> **WHAT TO PRODUCE**: Look below for the line that contains "Zn -0.896 1.695 -5.364", then copy it and each following line exactly, through and including the line that contains "Zn -3.835 3.254 -0.012".

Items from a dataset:
----------------

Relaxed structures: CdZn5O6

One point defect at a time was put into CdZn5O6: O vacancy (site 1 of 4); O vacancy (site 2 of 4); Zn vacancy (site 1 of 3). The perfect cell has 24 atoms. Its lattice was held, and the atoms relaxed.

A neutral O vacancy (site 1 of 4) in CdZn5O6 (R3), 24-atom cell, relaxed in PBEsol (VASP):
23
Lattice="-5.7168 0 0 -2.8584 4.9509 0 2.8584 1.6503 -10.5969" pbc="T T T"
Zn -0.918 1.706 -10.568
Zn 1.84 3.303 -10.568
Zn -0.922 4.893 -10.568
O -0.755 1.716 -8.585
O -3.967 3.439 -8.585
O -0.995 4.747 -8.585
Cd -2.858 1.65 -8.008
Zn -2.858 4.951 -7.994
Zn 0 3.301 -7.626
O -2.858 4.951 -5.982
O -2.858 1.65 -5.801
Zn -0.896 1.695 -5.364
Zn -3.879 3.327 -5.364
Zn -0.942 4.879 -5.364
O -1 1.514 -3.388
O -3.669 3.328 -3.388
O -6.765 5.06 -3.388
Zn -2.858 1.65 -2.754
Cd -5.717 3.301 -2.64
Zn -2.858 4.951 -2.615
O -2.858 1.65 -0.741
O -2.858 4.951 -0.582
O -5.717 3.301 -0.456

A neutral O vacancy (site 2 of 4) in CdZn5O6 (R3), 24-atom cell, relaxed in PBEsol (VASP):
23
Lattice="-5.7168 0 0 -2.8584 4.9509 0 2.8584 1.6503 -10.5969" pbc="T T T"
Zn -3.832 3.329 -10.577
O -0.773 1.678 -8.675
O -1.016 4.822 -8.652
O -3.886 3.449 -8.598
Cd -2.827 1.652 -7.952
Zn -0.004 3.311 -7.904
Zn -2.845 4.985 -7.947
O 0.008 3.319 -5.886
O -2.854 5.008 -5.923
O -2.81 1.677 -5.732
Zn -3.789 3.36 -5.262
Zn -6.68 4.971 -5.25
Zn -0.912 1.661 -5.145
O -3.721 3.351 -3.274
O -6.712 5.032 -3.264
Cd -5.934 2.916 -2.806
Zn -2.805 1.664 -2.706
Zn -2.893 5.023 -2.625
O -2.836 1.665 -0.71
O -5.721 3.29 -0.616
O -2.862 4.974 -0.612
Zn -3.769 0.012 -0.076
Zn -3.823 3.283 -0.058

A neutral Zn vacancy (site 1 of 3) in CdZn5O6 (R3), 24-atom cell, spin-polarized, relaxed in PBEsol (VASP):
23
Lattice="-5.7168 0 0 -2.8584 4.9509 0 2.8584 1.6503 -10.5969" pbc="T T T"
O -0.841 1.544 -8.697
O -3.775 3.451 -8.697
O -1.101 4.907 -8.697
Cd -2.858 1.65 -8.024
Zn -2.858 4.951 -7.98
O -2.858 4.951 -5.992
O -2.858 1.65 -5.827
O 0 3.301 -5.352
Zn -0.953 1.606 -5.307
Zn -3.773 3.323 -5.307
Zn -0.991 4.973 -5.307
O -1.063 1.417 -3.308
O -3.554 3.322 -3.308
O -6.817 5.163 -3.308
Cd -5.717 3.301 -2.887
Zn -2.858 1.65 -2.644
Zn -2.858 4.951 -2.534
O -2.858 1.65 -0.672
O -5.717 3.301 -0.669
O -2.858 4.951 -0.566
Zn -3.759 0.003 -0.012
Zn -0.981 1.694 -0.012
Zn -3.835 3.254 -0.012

----------------

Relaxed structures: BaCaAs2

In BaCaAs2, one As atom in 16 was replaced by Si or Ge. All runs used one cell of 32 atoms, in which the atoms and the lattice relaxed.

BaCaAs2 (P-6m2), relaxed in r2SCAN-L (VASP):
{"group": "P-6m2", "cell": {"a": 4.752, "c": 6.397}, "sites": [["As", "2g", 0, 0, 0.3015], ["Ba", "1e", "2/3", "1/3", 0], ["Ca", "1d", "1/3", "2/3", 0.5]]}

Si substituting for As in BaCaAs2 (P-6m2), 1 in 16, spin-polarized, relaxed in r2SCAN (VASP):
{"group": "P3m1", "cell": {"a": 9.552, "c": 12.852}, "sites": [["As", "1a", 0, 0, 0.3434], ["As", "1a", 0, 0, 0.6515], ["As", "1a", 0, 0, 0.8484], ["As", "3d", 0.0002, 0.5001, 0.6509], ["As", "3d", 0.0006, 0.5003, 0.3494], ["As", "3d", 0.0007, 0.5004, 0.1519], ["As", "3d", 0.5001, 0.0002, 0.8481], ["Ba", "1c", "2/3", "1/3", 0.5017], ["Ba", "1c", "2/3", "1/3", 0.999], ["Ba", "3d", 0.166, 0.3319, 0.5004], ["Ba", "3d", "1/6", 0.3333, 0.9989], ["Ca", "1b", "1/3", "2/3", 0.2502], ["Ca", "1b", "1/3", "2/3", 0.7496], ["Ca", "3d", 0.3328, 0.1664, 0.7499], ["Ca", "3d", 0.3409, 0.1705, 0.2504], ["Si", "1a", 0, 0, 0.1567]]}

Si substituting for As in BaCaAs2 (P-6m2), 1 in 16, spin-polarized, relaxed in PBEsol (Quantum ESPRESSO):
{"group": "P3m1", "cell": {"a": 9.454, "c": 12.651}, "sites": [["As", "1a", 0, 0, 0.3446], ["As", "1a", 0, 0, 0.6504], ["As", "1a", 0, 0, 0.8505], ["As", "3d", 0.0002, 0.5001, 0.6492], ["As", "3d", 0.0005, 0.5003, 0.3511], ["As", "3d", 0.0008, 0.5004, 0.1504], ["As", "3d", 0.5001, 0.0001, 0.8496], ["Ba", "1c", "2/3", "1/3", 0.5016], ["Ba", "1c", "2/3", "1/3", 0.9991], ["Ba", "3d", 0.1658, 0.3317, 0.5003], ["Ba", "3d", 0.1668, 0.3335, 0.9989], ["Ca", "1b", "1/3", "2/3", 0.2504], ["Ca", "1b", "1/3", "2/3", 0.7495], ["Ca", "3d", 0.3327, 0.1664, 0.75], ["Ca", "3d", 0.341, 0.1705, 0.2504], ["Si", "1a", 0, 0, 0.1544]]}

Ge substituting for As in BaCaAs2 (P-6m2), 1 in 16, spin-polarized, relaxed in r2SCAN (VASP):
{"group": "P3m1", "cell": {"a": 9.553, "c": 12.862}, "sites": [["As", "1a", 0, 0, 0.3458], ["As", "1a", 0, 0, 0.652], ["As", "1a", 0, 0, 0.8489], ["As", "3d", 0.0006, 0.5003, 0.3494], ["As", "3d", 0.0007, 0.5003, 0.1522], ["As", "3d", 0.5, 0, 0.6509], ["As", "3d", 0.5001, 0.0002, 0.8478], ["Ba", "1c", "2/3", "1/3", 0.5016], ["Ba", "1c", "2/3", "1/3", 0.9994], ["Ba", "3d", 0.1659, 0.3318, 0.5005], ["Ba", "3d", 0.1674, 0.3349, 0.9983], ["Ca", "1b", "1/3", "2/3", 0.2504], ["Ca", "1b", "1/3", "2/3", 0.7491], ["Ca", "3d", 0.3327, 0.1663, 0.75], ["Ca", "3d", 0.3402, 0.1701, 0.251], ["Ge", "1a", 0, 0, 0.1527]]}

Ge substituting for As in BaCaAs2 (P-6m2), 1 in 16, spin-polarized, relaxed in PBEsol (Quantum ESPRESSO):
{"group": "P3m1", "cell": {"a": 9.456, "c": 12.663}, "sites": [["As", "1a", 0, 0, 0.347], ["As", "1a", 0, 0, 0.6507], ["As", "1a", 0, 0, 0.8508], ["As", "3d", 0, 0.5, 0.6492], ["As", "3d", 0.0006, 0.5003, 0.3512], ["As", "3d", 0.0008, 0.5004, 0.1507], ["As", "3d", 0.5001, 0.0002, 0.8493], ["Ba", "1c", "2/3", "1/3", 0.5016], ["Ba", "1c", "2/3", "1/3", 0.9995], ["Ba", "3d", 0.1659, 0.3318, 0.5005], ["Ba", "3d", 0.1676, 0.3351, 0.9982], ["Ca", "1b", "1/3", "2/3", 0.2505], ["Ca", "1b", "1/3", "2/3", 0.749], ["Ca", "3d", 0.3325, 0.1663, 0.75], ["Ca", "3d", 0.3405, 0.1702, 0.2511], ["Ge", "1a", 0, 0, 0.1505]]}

----------------

> **RESULT OF THE EXERCISE**:
Zn -0.896 1.695 -5.364
Zn -3.879 3.327 -5.364
Zn -0.942 4.879 -5.364
O -1 1.514 -3.388
O -3.669 3.328 -3.388
O -6.765 5.06 -3.388
Zn -2.858 1.65 -2.754
Cd -5.717 3.301 -2.64
Zn -2.858 4.951 -2.615
O -2.858 1.65 -0.741
O -2.858 4.951 -0.582
O -5.717 3.301 -0.456

A neutral O vacancy (site 2 of 4) in CdZn5O6 (R3), 24-atom cell, relaxed in PBEsol (VASP):
23
Lattice="-5.7168 0 0 -2.8584 4.9509 0 2.8584 1.6503 -10.5969" pbc="T T T"
Zn -3.832 3.329 -10.577
O -0.773 1.678 -8.675
O -1.016 4.822 -8.652
O -3.886 3.449 -8.598
Cd -2.827 1.652 -7.952
Zn -0.004 3.311 -7.904
Zn -2.845 4.985 -7.947
O 0.008 3.319 -5.886
O -2.854 5.008 -5.923
O -2.81 1.677 -5.732
Zn -3.789 3.36 -5.262
Zn -6.68 4.971 -5.25
Zn -0.912 1.661 -5.145
O -3.721 3.351 -3.274
O -6.712 5.032 -3.264
Cd -5.934 2.916 -2.806
Zn -2.805 1.664 -2.706
Zn -2.893 5.023 -2.625
O -2.836 1.665 -0.71
O -5.721 3.29 -0.616
O -2.862 4.974 -0.612
Zn -3.769 0.012 -0.076
Zn -3.823 3.283 -0.058

A neutral Zn vacancy (site 1 of 3) in CdZn5O6 (R3), 24-atom cell, spin-polarized, relaxed in PBEsol (VASP):
23
Lattice="-5.7168 0 0 -2.8584 4.9509 0 2.8584 1.6503 -10.5969" pbc="T T T"
O -0.841 1.544 -8.697
O -3.775 3.451 -8.697
O -1.101 4.907 -8.697
Cd -2.858 1.65 -8.024
Zn -2.858 4.951 -7.98
O -2.858 4.951 -5.992
O -2.858 1.65 -5.827
O 0 3.301 -5.352
Zn -0.953 1.606 -5.307
Zn -3.773 3.323 -5.307
Zn -0.991 4.973 -5.307
O -1.063 1.417 -3.308
O -3.554 3.322 -3.308
O -6.817 5.163 -3.308
Cd -5.717 3.301 -2.887
Zn -2.858 1.65 -2.644
Zn -2.858 4.951 -2.534
O -2.858 1.65 -0.672
O -5.717 3.301 -0.669
O -2.858 4.951 -0.566
Zn -3.759 0.003 -0.012
Zn -0.981 1.694 -0.012
Zn -3.835 3.254 -0.012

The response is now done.